Cadillac Escalade Platinum LED lamp thermal management

We got the chance to compare the Platinum's LED headlamps against the Escalade's standard HIDs and against a Yukon Denali's halogen compound-reflector lamps. From the driver's seat the illumination is amazing. The "color temperature" of the light is about 6000 Kelvin (10,340 *** which is whiter than daylight (5600K). HID lamps, the ones that look bluer, are 4500K. At the bottom of the scale is the yellower looking light of your halogen headlight bulbs (3200K) and plain incandescent foglamps (2800K).

Cadillac Escalade Platinum at dusk

The light reflected back from roadside signs seems much brighter with LED than HID. The HID lamps illuminate the sides of the road more brightly and their high-beam pattern is like a huge cone of light reaching quite high. This is in part because each lamp produces more lumens of light -- about 2500 to the LED's 2000 total, though the total light perceived on the road is roughly equivalent. That means the LEDs must focus their light right where it's needed, so there's less sideways scatter and the high-beam pattern appears maybe twice the vehicle's height and four-lanes wide at a quarter-mile distance. The upper cut-off of the low-beam light pattern seems sharper on the HIDs, because there is a sort of "eyelid" cutting it off until you turn on the high beams. LEDs light up the same pattern on the road, but the edge of the light is less sharply defined. By comparison, the halogen beams appear dangerously inadequate -- a pool of yellow light right in front of the truck with far less reflection coming back from road signs, less side illumination, weaker high-beams, etc.

Cadillac Escalade Platinum interior

Cost is the big unknown. All anyone is saying is that it's "considerably more" than HID at the moment, though with time and volume production LEDs should achieve parity or become cheaper. The Platinum model costs $10,705 more than an Escalade optioned as close as possible to the Platinum's equipment level. Along with the LED lamps, that premium pays for unique front-end styling that apes the CTS's, a four-screen rear-seat entertainment system that can play something different on each screen, heated and cooled cupholders, a special overhead console, spectacular two-tone inlaid wood and handsewn leather trim on the dash and door panels, plus glove-soft aniline leather seating surfaces. The LED chips are expected to last the life of the vehicle and the cooling fans are replaceable if they fail, in which case the light dims by 20% to prevent damage if the temperature tops 300 F. If the chips fail or the unit suffers crash damage, a replacement lamp assembly part will cost about $1500 (which may or may not be subsidized).

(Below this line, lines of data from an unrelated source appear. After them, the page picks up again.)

Relaxed surfaces of Ba5Ti3O12 (P4/nmm)

Miller indices refer to the conventional cell with roughly a = 5.6 Å, c = 18.5 Å. A slab's termination, or an adsorbate's site, needn't be the most stable one. Unless it was free, the lattice is the bulk crystal's, which may come from another functional.

A (111) slab (30 Ba, 72 O and 18 Ti atoms), relaxed in r2SCAN+rVV10 with the first 44 atoms held:
120
Lattice="7.9188 0 0 3.9594 18.8703 0 0 0 27.4137" pbc="T T F"
Ba 3.959 17.305 11.703
O 3.959 8.189 11.771
O 7.919 8.189 11.771
Ba 7.919 17.944 11.84
Ba 5.939 10.148 12.192
Ba 9.898 10.148 12.192
O 3.959 1.784 12.421
O 7.919 1.915 12.45
O 3.959 12.145 12.624
O 7.919 12.146 12.617
Ti 7.919 3.724 12.838
O 1.976 3.817 12.858
O 5.943 3.817 12.858
Ti 3.959 3.854 12.866
Ba 5.939 13.999 13.018
Ba 9.898 13.999 13.018
O 3.959 5.73 13.268
O 7.919 5.863 13.297
O 5.939 16.493 13.553
O 9.898 16.493 13.553
Ti 7.919 7.695 13.69
O 1.98 7.774 13.707
O 5.939 7.774 13.707
Ti 3.959 7.852 13.724
O 5.939 17.925 13.86
O 9.898 17.925 13.86
O 3.959 9.684 14.117
O 7.919 9.817 14.145
Ba 1.98 1.548 14.396
Ba 5.939 1.548 14.396
Ti 7.919 11.693 14.548
O 5.935 11.73 14.556
O 9.902 11.73 14.556
Ti 3.959 11.823 14.576
O 3.959 3.401 14.797
O 7.919 3.402 14.79
O 3.959 13.632 14.964
O 7.919 13.763 14.992
Ba 1.98 5.399 15.222
Ba 5.939 5.399 15.222
O 3.959 7.358 15.642
O 7.919 7.358 15.642
Ba 7.919 16.474 15.574
Ba 3.959 17.113 15.711
O 7.919 9.255 7.957
Ba 7.919 0.198 8.338
Ba 6.034 10.963 8.404
Ba 9.803 10.963 8.404
O 3.959 2.898 8.645
O 7.919 2.678 8.717
O 7.919 12.994 8.724
O 3.959 13.061 8.74
O 1.943 4.699 8.984
O 5.976 4.699 8.984
Ti 3.959 4.591 9.072
Ti 7.919 4.554 9.094
O 7.919 6.631 9.333
Ba 5.967 14.797 9.258
Ba 9.87 14.797 9.258
O 3.959 6.728 9.402
Ti 7.919 8.441 9.538
O 5.674 17.34 9.61
O 10.164 17.34 9.61
O 2.051 8.718 9.742
O 5.868 8.718 9.742
Ti 3.959 8.434 9.948
O 3.959 10.645 10.065
O 7.919 10.712 10.248
O 5.729 18.686 10.204
O 10.109 18.686 10.204
Ba 2.046 2.382 10.496
Ba 5.872 2.382 10.496
Ti 3.959 12.554 10.557
Ti 7.919 12.551 10.629
O 5.925 12.584 10.652
O 9.913 12.584 10.652
O 3.959 4.287 10.916
O 7.919 4.275 10.918
O 3.959 14.595 11.036
O 7.919 14.564 11.016
Ba 1.929 6.261 11.304
Ba 5.99 6.261 11.304
Ba 6.004 9.279 16.117
Ba 9.833 9.279 16.117
O 7.919 0.91 16.356
O 3.959 1.027 16.416
O 3.959 11.259 16.48
O 7.919 11.27 16.514
O 1.982 2.962 16.761
Ti 3.959 2.972 16.846
O 5.937 2.962 16.761
Ti 7.919 3.012 16.789
Ba 6.014 13.167 16.917
Ba 9.823 13.167 16.917
O 7.919 4.823 17.166
O 5.733 15.733 17.212
O 10.104 15.733 17.212
O 3.959 4.926 17.35
Ti 3.959 7.124 17.466
O 2.048 6.833 17.68
O 5.871 6.833 17.68
O 5.676 17.079 17.808
O 10.161 17.079 17.808
Ti 7.919 7.085 17.893
O 3.959 8.851 17.978
O 7.919 8.881 18.117
Ba 1.975 0.753 18.16
Ba 5.944 0.753 18.16
Ti 3.959 11.003 18.291
O 5.887 10.85 18.433
O 9.95 10.85 18.433
Ti 7.919 10.955 18.37
O 3.959 2.523 18.694
O 7.919 2.514 18.667
O 3.959 12.873 18.665
O 7.919 12.652 18.8
Ba 1.908 4.578 19.01
Ba 6.011 4.578 19.01
Ba 3.959 15.349 19.071
O 7.919 6.257 19.466

A (212) slab (50 Ba, 120 O and 30 Ti atoms), relaxed in r2SCAN+rVV10 with the first 94 atoms held:
200
Lattice="12.5206 0 0 2.5041 19.1179 0 0 0 30.0014" pbc="T T F"
Ba 3.13 5.628 12.328
O 9.39 5.58 12.341
O 5.007 7.623 12.439
O 11.265 7.621 12.435
O 13.147 9.674 12.527
Ba 6.886 9.757 12.505
O 2.504 11.855 12.584
O 8.764 11.855 12.584
O 4.382 14.036 12.641
Ba 10.643 13.953 12.663
O 6.264 16.089 12.733
O 12.522 16.087 12.729
O 8.138 18.13 12.827
Ba 14.399 18.082 12.84
O 3.13 3.167 12.996
Ti 13.147 7.822 13.03
Ti 4.382 11.941 13.209
Ba 9.39 2.145 13.274
Ti 8.138 16.344 13.312
O 3.13 1.753 13.38
Ba 6.886 5.956 13.537
O 13.147 5.779 13.585
O 2.508 7.95 13.645
O 8.766 7.949 13.641
O 4.382 10.134 13.7
Ba 10.643 10.085 13.713
O 6.26 12.183 13.792
O 12.521 12.183 13.792
O 8.138 14.232 13.885
Ba 1.878 14.281 13.872
O 3.755 16.417 13.944
O 10.013 16.416 13.939
Ba 5.634 18.41 14.048
O 11.895 18.587 14
O 6.886 3.495 14.205
Ba 0.626 3.103 14.311
Ti 4.382 8.022 14.273
Ti 8.138 12.425 14.375
O 6.886 2.081 14.588
Ti 11.895 16.544 14.555
Ba 10.643 6.284 14.745
O 4.382 6.236 14.758
O 6.257 8.277 14.851
O 12.52 8.279 14.856
O 8.138 10.33 14.944
Ba 1.878 10.413 14.921
O 3.756 12.511 15.001
O 10.017 12.511 15.001
Ba 5.634 14.609 15.08
O 11.895 14.692 15.057
O 7.514 16.743 15.146
O 13.776 16.745 15.15
O 3.13 18.786 15.243
Ba 9.39 18.738 15.256
O 10.643 3.823 15.413
Ti 8.138 8.478 15.447
Ti 11.895 12.597 15.626
Ba 4.382 2.801 15.69
Ti 3.13 17 15.728
O 10.643 2.409 15.797
O 8.138 6.435 16.001
Ba 1.878 6.612 15.953
O 3.757 8.605 16.057
O 10.02 8.606 16.062
Ba 5.634 10.741 16.13
O 11.895 10.79 16.117
O 7.512 12.839 16.209
O 13.773 12.839 16.209
O 3.13 14.888 16.301
Ba 9.39 14.937 16.288
O 4.382 0.125 16.417
O 5.005 17.072 16.356
O 11.267 17.073 16.361
Ba 13.147 19.066 16.465
O 1.878 4.151 16.621
Ba 8.138 3.759 16.728
Ti 11.895 8.678 16.69
Ti 3.13 13.081 16.792
O 1.878 2.737 17.005
Ti 6.886 17.2 16.971
Ba 5.634 6.94 17.162
O 11.895 6.892 17.175
O 1.249 8.933 17.268
O 7.511 8.935 17.272
Ba 9.39 11.069 17.338
O 3.13 10.986 17.361
O 5.008 13.167 17.417
O 11.269 13.167 17.417
O 6.886 15.348 17.474
Ba 13.147 15.265 17.497
O 2.505 17.399 17.562
O 8.768 17.401 17.567
Ba 1.878 0.276 17.673
O 8.138 0.324 17.66
O 4.322 14.667 7.86
O 5.529 17.145 8.241
O 4.908 11.656 8.5
Ti 5.743 15.417 8.528
Ba 6.577 0.769 8.9
Ba 8.541 8.89 8.889
O 7.654 15.071 8.948
Ba 2.98 16.892 9.013
O 10.148 10.722 9.053
Ba 11.919 13.001 9.078
O 13.772 14.946 9.185
O 9.286 17.361 9.377
O 5.387 8.861 9.703
Ti 5.688 10.787 9.713
O 4.605 2.281 9.806
Ti 9.285 15.568 9.768
Ba 3.203 13.296 9.942
O 9.957 6.904 9.995
O 7.498 11.018 10.01
O 11.173 15.367 10.146
O 4.41 0.866 10.178
Ba 8.172 4.983 10.187
Ba 11.979 9.206 10.175
O 13.72 11.18 10.208
O 9.453 13.236 10.172
O 5.113 15.376 10.321
O 5.381 5.651 10.397
O 13.226 17.425 10.389
Ba 6.75 17.53 10.556
O 7.861 2.562 10.688
Ti 9.472 11.5 10.657
Ti 13.093 15.666 10.728
Ti 5.702 7.338 10.752
Ba 1.892 1.397 11.035
O 7.867 1.163 11.129
O 7.465 7.327 11.062
Ba 11.907 5.38 11.229
O 1.242 7.239 11.261
O 9.373 9.304 11.265
Ba 2.939 9.495 11.344
O 4.959 11.448 11.274
O 11.258 11.493 11.367
O 13.088 13.574 11.429
Ba 6.936 13.643 11.458
O 2.567 15.726 11.458
O 8.734 15.725 11.487
O 4.314 18.01 11.503
Ba 10.788 17.785 11.688
O 12.187 2.929 11.799
Ti 9.495 7.515 11.857
Ti 13.175 11.827 11.95
Ba 5.583 2.036 12.229
Ti 4.307 15.837 12.159
O 12.069 1.586 12.393
O 5.479 4.334 17.455
O 5.411 2.988 18.049
Ba 11.923 3.507 18.011
Ti 3.252 9.229 17.966
Ti 6.863 13.224 18.228
O 3.177 6.919 18.407
Ba 9.219 7.254 18.406
O 11.279 9.289 18.432
Ti 10.583 17.457 18.379
O 4.971 9.27 18.468
Ba 13.163 11.277 18.592
O 6.857 11.434 18.552
O 2.426 13.502 18.587
O 11.786 0.833 18.731
O 8.803 13.612 18.708
O 10.531 15.655 18.738
O 6.313 17.793 18.68
Ba 5.632 0.518 18.757
O 9.659 4.723 18.813
Ba 3.087 4.543 19
Ba 4.357 15.606 18.996
O 12.555 17.709 19.022
Ti 10.692 13.475 19.155
Ti 14.392 18.169 19.16
O 9.545 3.359 19.345
Ti 7.005 9.429 19.384
O 6.809 7.597 19.555
Ba 13.296 7.573 19.575
O 2.531 9.588 19.672
O 8.873 9.595 19.738
O 10.673 11.799 19.697
O 13.094 5.058 19.794
O 6.245 13.955 19.769
Ba 8.076 15.867 19.847
Ba 9.211 0.919 19.882
O 12.402 14.022 19.858
O 9.884 18.163 19.93
Ti 10.746 9.499 20.208
O 3.203 17.877 20.185
Ba 4.59 11.83 20.292
Ti 14.198 13.65 20.347
O 12.984 3.692 20.352
O 10.735 7.669 20.584
O 6.193 9.933 20.86
O 12.37 9.903 20.919
O 1.841 11.971 20.953
O 2.815 14.778 20.973
Ba 10.92 5.209 21.114
Ba 4.569 8.09 21.113
Ti 1.948 9.908 21.494
O 1.911 8.144 21.799
O 3.529 10.232 22.164

A (110) slab (30 Ba, 72 O and 18 Ti atoms), relaxed in r2SCAN+rVV10 with the first 40 atoms held:
120
Lattice="7.9188 0 0 0 18.4503 0 0 0 25.702" pbc="T T F"
O 1.98 0.732 11.863
O 5.939 0.732 11.863
Ba 1.98 3.283 11.863
Ba 5.939 3.283 11.863
O 0 5.178 11.867
O 3.959 5.178 11.859
Ba 1.98 7.221 11.863
Ba 5.939 7.221 11.863
O 0 9.225 11.863
O 3.959 9.225 11.863
Ba 1.98 11.229 11.863
Ba 5.939 11.229 11.863
O 0 13.272 11.859
O 3.959 13.272 11.867
Ba 1.98 15.168 11.863
Ba 5.939 15.168 11.863
O 1.98 17.718 11.863
O 5.939 17.718 11.863
Ba 3.959 0.327 13.843
O 3.959 3.099 13.843
O 0 3.233 13.843
Ti 0 5.084 13.843
O 1.976 5.178 13.843
Ti 3.959 5.216 13.843
O 5.943 5.178 13.843
O 3.959 7.135 13.843
O 0 7.271 13.843
Ti 0 9.145 13.843
O 1.98 9.225 13.843
O 5.939 9.225 13.843
Ti 3.959 9.306 13.843
O 3.959 11.179 13.843
O 0 11.315 13.843
Ti 0 13.234 13.843
O 1.983 13.272 13.843
O 5.935 13.272 13.843
Ti 3.959 13.366 13.843
O 3.959 15.217 13.843
O 0 15.351 13.843
Ba 0 18.124 13.843
O 0 5.175 7.892
O 3.959 5.175 7.892
O 0 9.224 7.901
O 3.959 9.226 7.901
O 0 13.275 7.892
O 3.959 13.275 7.892
Ba 1.983 3.237 8.039
Ba 5.936 3.237 8.039
Ba 1.98 7.227 7.962
Ba 5.938 7.227 7.962
Ba 1.979 11.224 7.962
Ba 5.94 11.224 7.962
Ba 1.977 15.213 8.039
Ba 5.942 15.213 8.039
O 1.985 0.733 8.264
O 5.933 0.733 8.264
O 1.974 17.717 8.264
O 5.945 17.717 8.264
O 0 3.221 9.798
O 3.959 3.225 9.803
Ti 0 5.168 9.803
O 1.979 5.215 9.842
Ti 3.959 5.166 9.809
O 5.94 5.215 9.842
O 0 7.221 9.813
O 3.959 7.226 9.813
Ti 0 9.227 9.804
O 1.98 9.225 9.829
Ti 3.959 9.224 9.804
O 5.939 9.225 9.829
O 0 11.225 9.813
O 3.959 11.229 9.813
O 1.98 13.235 9.842
O 5.938 13.235 9.842
Ti 0 13.285 9.809
Ti 3.959 13.282 9.803
O 0 15.225 9.803
O 3.959 15.229 9.798
Ba 0 0.026 9.876
Ba 3.959 18.424 9.876
O 1.984 0.733 15.795
O 5.934 0.733 15.795
O 0 5.237 15.835
O 3.959 13.214 15.835
O 1.975 17.717 15.795
O 5.944 17.717 15.795
Ba 2.003 3.299 15.904
Ba 5.916 3.299 15.904
O 3.959 5.232 15.861
Ba 1.986 7.229 15.905
Ba 5.933 7.229 15.905
O 0 9.24 15.861
O 3.959 9.21 15.861
Ba 1.973 11.221 15.905
Ba 5.945 11.221 15.905
O 0 13.218 15.861
Ba 1.957 15.152 15.904
Ba 5.962 15.152 15.904
Ba 0 0.668 17.623
O 0 2.935 17.561
O 3.959 15.515 17.561
Ba 3.959 17.783 17.623
Ti 3.959 5.103 17.738
Ti 0 5.338 17.702
Ti 3.959 9.102 17.728
Ti 0 9.349 17.728
Ti 3.959 13.113 17.702
Ti 0 13.347 17.738
O 3.959 3.348 17.782
O 0 7.129 17.82
O 1.98 9.225 17.844
O 5.939 9.225 17.844
O 3.959 11.321 17.82
O 0 15.102 17.782
O 1.953 5.193 17.852
O 5.966 5.193 17.852
O 3.959 7.309 17.857
O 0 11.141 17.857
O 2.006 13.257 17.852
O 5.912 13.257 17.852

Cadillac Escalade Platinum all modes

How do they look to opposing traffic? Utterly blinding in high-beam mode, though not much worse than HID high-beams. The low beams don't look blue and there isn't too much glare, but the unusually tall stack of lights is sure to be perceived by oncoming motorists as high-beams. One flash of the Platinum's REAL brights will set lamp-flashers straight, pronto. I expect LEDs to propagate slowly through the market. Within three to five years, the light output per energy input should improve by 50%, which will make LED a fuel-savings feature. In the more distant future, LED lighting can provide adaptive illumination with no motors or moving parts, turning different LEDs on and off to provide cornering illumination and to alter the light pattern and prevent glare in approaching vehicles or even in the rearview mirrors of a car ahead (no Escalades currently offer adaptive front lighting to illuminate the direction the vehicle is turning). And I'm hopeful that by then, affordable LED-powered replacements for sealed-beam headlights will bring high-performance illumination to old-car hobbyists like me.